Becoming a Better Writer

Becoming a better writer

As a student, you will be frequently asked to communicate through the written, or typed, word. This is especially true when you are an online learner. Whether you are composing a paper or a discussion post, the following tips will help you improve your writing skills.

  1. Create talking points. Develop an outline of your ideas before you begin. Construct a list of points you want to make throughout your paper. Later, when you review your work, check off these points to be sure that you have covered them all.

  2. Wait to review. Once you have finished your writing, it’s tempting to give it a quick check and submit it. Instead, allow time to pass before you re-read it. This lets you critique your writing with a fresh perspective. You may find errors you originally missed, or better ways to express your thoughts.

  3. Seek critique. Approach a friend or family member who may be willing to critique your writing. Your school may even offer writing assistance through a tutoring service, peer tutor or mentor. Encourage them to provide constructive comments about the style and substance of your writing as well as provide feedback on the mechanics such as typos, grammatical mistakes and punctuation errors. Avoid being defensive – they are there to help! Be open to their suggestions.

  4. Express yourself. You may be asked to keep a journal or blog to document your experiences. Unlike a formal paper, this style of writing may call for you to document your thoughts and feelings. Ask to see an example of this type of writing if you are unsure of what is expected.

  5. Choose smart software. Choose software to write your paper that has built-in features such as spell checking and grammar correction. If you are asked to follow a particular format, check to see if there is a template available for you to use. The template may aid you in formatting such items as footnotes, references and headers.

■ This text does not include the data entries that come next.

ML estimates for known or invented materials:

With ML-HSE06 with spin–orbit coupling, we obtain for the In<sub>0.25</sub>Al<sub>0.75</sub>As<sub>0.6875</sub>Sb<sub>0.3125</sub>/In<sub>0.25</sub>Al<sub>0.75</sub>As heterojunction, (001) orientation, at the in-plane lattice constant of GaSb (remark: this method failed a lab check) an electron barrier from the first layer into the second of -0.11 eV.
With ML-HSE06 with spin–orbit coupling, we obtain for the In<sub>0.8125</sub>Ga<sub>0.1875</sub>As/MgSe heterojunction, (110) orientation, at the in-plane lattice constant of GaAs (remark: this method failed a lab check) an electron barrier from the first layer into the second of 0.87 eV.
With ML-HSE06 with spin–orbit coupling, we obtain for InP/Ge on GaP(001) (remark: this method failed a lab check) an electron barrier from the first layer into the second of 0.19 eV.
Calculations on the In<sub>0.125</sub>Al<sub>0.375</sub>Ga<sub>0.5</sub>N/In<sub>0.125</sub>Ga<sub>0.875</sub>N heterojunction, (0001) orientation, at the in-plane lattice constant of Al<sub>0.3125</sub>Ga<sub>0.6875</sub>N with ML-HSE06 with spin–orbit coupling (remark: this method failed a lab check) yield an electron barrier from the first layer into the second of -0.40 eV.
With ML-HSE06 with spin–orbit coupling, we obtain for the In<sub>0.9375</sub>Al<sub>0.0625</sub>As/In<sub>0.125</sub>Ga<sub>0.875</sub>As<sub>0.125</sub>Sb<sub>0.875</sub> heterojunction, (001) orientation, at the in-plane lattice constant of In<sub>0.125</sub>Al<sub>0.875</sub>Sb (remark: this method failed a lab check) an electron barrier from the first layer into the second of 0.51 eV.
Calculations on In0.25Al0.75As0.4375P0.5625/In0.75Al0.25P on ZnS0.5Se0.5(001) with ML-HSE06 with spin–orbit coupling (remark: this method failed a lab check) yield an electron barrier from the first layer into the second of 0.13 eV.
Calculations on the Al<sub>0.875</sub>Ga<sub>0.125</sub>Sb/In<sub>0.25</sub>Al<sub>0.75</sub>As<sub>0.375</sub>Sb<sub>0.625</sub> heterojunction, (001) orientation, at the in-plane lattice constant of GaSb with ML-HSE06 with spin–orbit coupling (remark: this method failed a lab check) yield an electron barrier from the first layer into the second of -0.15 eV.
Calculations on the In<sub>0.1875</sub>Ga<sub>0.8125</sub>As/Hg<sub>0.375</sub>Mg<sub>0.625</sub>S heterojunction, (001) orientation, at the in-plane lattice constant of GaAs with ML-HSE06 with spin–orbit coupling (remark: this method failed a lab check) yield an electron barrier from the first layer into the second of -0.22 eV.
With ML-HSE06 with spin–orbit coupling, we obtain for the GaSb/In<sub>0.625</sub>Ga<sub>0.375</sub>As heterojunction, (110) orientation, at the in-plane lattice constant of AlAs<sub>0.25</sub>Sb<sub>0.75</sub> (remark: this method failed a lab check) an electron barrier from the first layer into the second of -1.01 eV.
Calculations on the AlP/In<sub>0.125</sub>Al<sub>0.4375</sub>Ga<sub>0.4375</sub>Sb heterojunction, (001) orientation, at the in-plane lattice constant of GaSb with ML-HSE06 with spin–orbit coupling (remark: this method failed a lab check) yield an electron barrier from the first layer into the second of 0.90 eV.
Calculations on the InAs<sub>0.875</sub>Sb<sub>0.125</sub>/In<sub>0.75</sub>Al<sub>0.25</sub>P heterojunction, (001) orientation, at the in-plane lattice constant of AlAs<sub>0.875</sub>Sb<sub>0.125</sub> with ML-HSE06 with spin–orbit coupling (remark: this method failed a lab check) yield an electron barrier from the first layer into the second of 0.82 eV.
Calculations on GaAs0.1875P0.8125/Al0.0625Ga0.9375As0.25P0.75 on GaP(001) with ML-HSE06 with spin–orbit coupling (remark: this method failed a lab check) yield an electron barrier from the first layer into the second of -0.04 eV.
Calculations on Al0.0625Ga0.9375As0.3125P0.6875/Al0.375Ga0.625As0.75P0.25 on Al0.625Ga0.375As(001) with ML-HSE06 with spin–orbit coupling (remark: this method failed a lab check) yield an electron barrier from the first layer into the second of 0.14 eV.
With ML-HSE06 with spin–orbit coupling, we obtain for In0.5625Ga0.4375As0.0625P0.9375/In0.375Al0.5Ga0.125P on InP(110) (remark: this method failed a lab check) an electron barrier from the first layer into the second of 0.30 eV.
With ML-HSE06 with spin–orbit coupling, we obtain for the In<sub>0.1875</sub>Al<sub>0.75</sub>Ga<sub>0.0625</sub>As/GaSb heterojunction, (001) orientation, at the in-plane lattice constant of In<sub>0.25</sub>Ga<sub>0.75</sub>As (remark: this method failed a lab check) an electron barrier from the first layer into the second of 0.03 eV.
Calculations on Al0.125Ga0.875N/In0.125Al0.3125Ga0.5625N on Mg0.1875Zn0.8125O(0001) with ML-HSE06 with spin–orbit coupling (remark: this method failed a lab check) yield an electron barrier from the first layer into the second of -0.11 eV.
With ML-HSE06 with spin–orbit coupling, we obtain for In0.75Al0.25As/Al0.0625Ga0.9375As0.25Sb0.75 on GaAs0.6875Sb0.3125(001) (remark: this method failed a lab check) an electron barrier from the first layer into the second of 0.55 eV.
With ML-HSE06 with spin–orbit coupling, we obtain for the AlAs<sub>0.875</sub>Sb<sub>0.125</sub>/In<sub>0.5</sub>Ga<sub>0.5</sub>As<sub>0.6875</sub>P<sub>0.3125</sub> heterojunction, (110) orientation, at the in-plane lattice constant of Ge (remark: this method failed a lab check) an electron barrier from the first layer into the second of -0.15 eV.
Calculations on the In<sub>0.1875</sub>Ga<sub>0.8125</sub>As<sub>0.5625</sub>P<sub>0.4375</sub>/AlAs heterojunction, (001) orientation, at the in-plane lattice constant of Zn<sub>0.75</sub>Cd<sub>0.25</sub>Se with ML-HSE06 with spin–orbit coupling (remark: this method failed a lab check) yield an electron barrier from the first layer into the second of 0.17 eV.
Calculations on the CdSe/GaAs<sub>0.3125</sub>Sb<sub>0.6875</sub> heterojunction, (001) orientation, at the in-plane lattice constant of CdSe<sub>0.875</sub>Te<sub>0.125</sub> with ML-HSE06 with spin–orbit coupling (remark: this method failed a lab check) yield an electron barrier from the first layer into the second of 0.28 eV.
With ML-HSE06 with spin–orbit coupling, we obtain for the Al<sub>0.875</sub>Ga<sub>0.125</sub>As/InP heterojunction, (110) orientation, at the in-plane lattice constant of GaAs (remark: this method failed a lab check) an electron barrier from the first layer into the second of -0.31 eV.
With ML-HSE06 with spin–orbit coupling, we obtain for the In<sub>0.5625</sub>Al<sub>0.375</sub>Ga<sub>0.0625</sub>As/In<sub>0.8125</sub>Al<sub>0.1875</sub>As heterojunction, (001) orientation, at the in-plane lattice constant of In<sub>0.3125</sub>Al<sub>0.6875</sub>As (remark: this method failed a lab check) an electron barrier from the first layer into the second of -0.27 eV.
With ML-HSE06 with spin–orbit coupling, we obtain for the In<sub>0.125</sub>Ga<sub>0.875</sub>As/In<sub>0.125</sub>Ga<sub>0.875</sub>As<sub>0.25</sub>P<sub>0.75</sub> heterojunction, (001) orientation, at the in-plane lattice constant of GaP (remark: this method failed a lab check) an electron barrier from the first layer into the second of 0.21 eV.
With ML-HSE06 with spin–orbit coupling, we obtain for the In<sub>0.375</sub>Al<sub>0.1875</sub>Ga<sub>0.4375</sub>As/AlAs<sub>0.5</sub>Sb<sub>0.5</sub> heterojunction, (001) orientation, at the in-plane lattice constant of AlAs (remark: this method failed a lab check) an electron barrier from the first layer into the second of 0.20 eV.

  6. Avoid plagiarism. It’s tempting to “cut and paste” text from an online source into your paper when you feel that the author is expressing the same opinions that you hold. Although this is easy to do, copying could be construed as cheating if you do not give proper credit to the source. Follow the guidelines your teacher has recommended to cite and reference resources. Slightly changing the words may also be considered plagiarism. Remember, your teacher needs to assess your understanding of the subject and therefore expects to read your original work.

  7. Submit your work. Know the teacher’s rules for submitting your writing. Do you need to use a particular software application or form or writing template? Is your paper to be submitted online in a specific way, such as an attachment to an email message? The rules will vary, so be sure that you know what is expected of you.

  8. Use writing aids. Refer to dictionaries and thesauruses along the way. You may find these online or embedded in your word processing application. These aids help you to find just the right words to convey your ideas. An online style guide can assist you when you have questions about sentence structure or how to list citations.

  9. Surf online for advice. Search online for free advice on how to improve your writing. Use a search engine to help you narrow your search, e.g., type in “how to write a blog” if this is the information you seek.

  10. Find quality resources. The Internet is great place to locate resources and reference material, but keep in mind that anyone can post anything. Just because it’s online doesn’t mean it is accurate. Research your sources to be sure that they are worthy. Questions include, “Who is the author? What is the site’s purpose? Is the information up-to-date? Can I tell how old the source is?” Your teacher may provide you with more criteria on how to judge a quality resource.


Your writing expertise will grow with practice and experience. Consider trying a couple of these tips to start, and later add more to your skill set until you become an expert writer.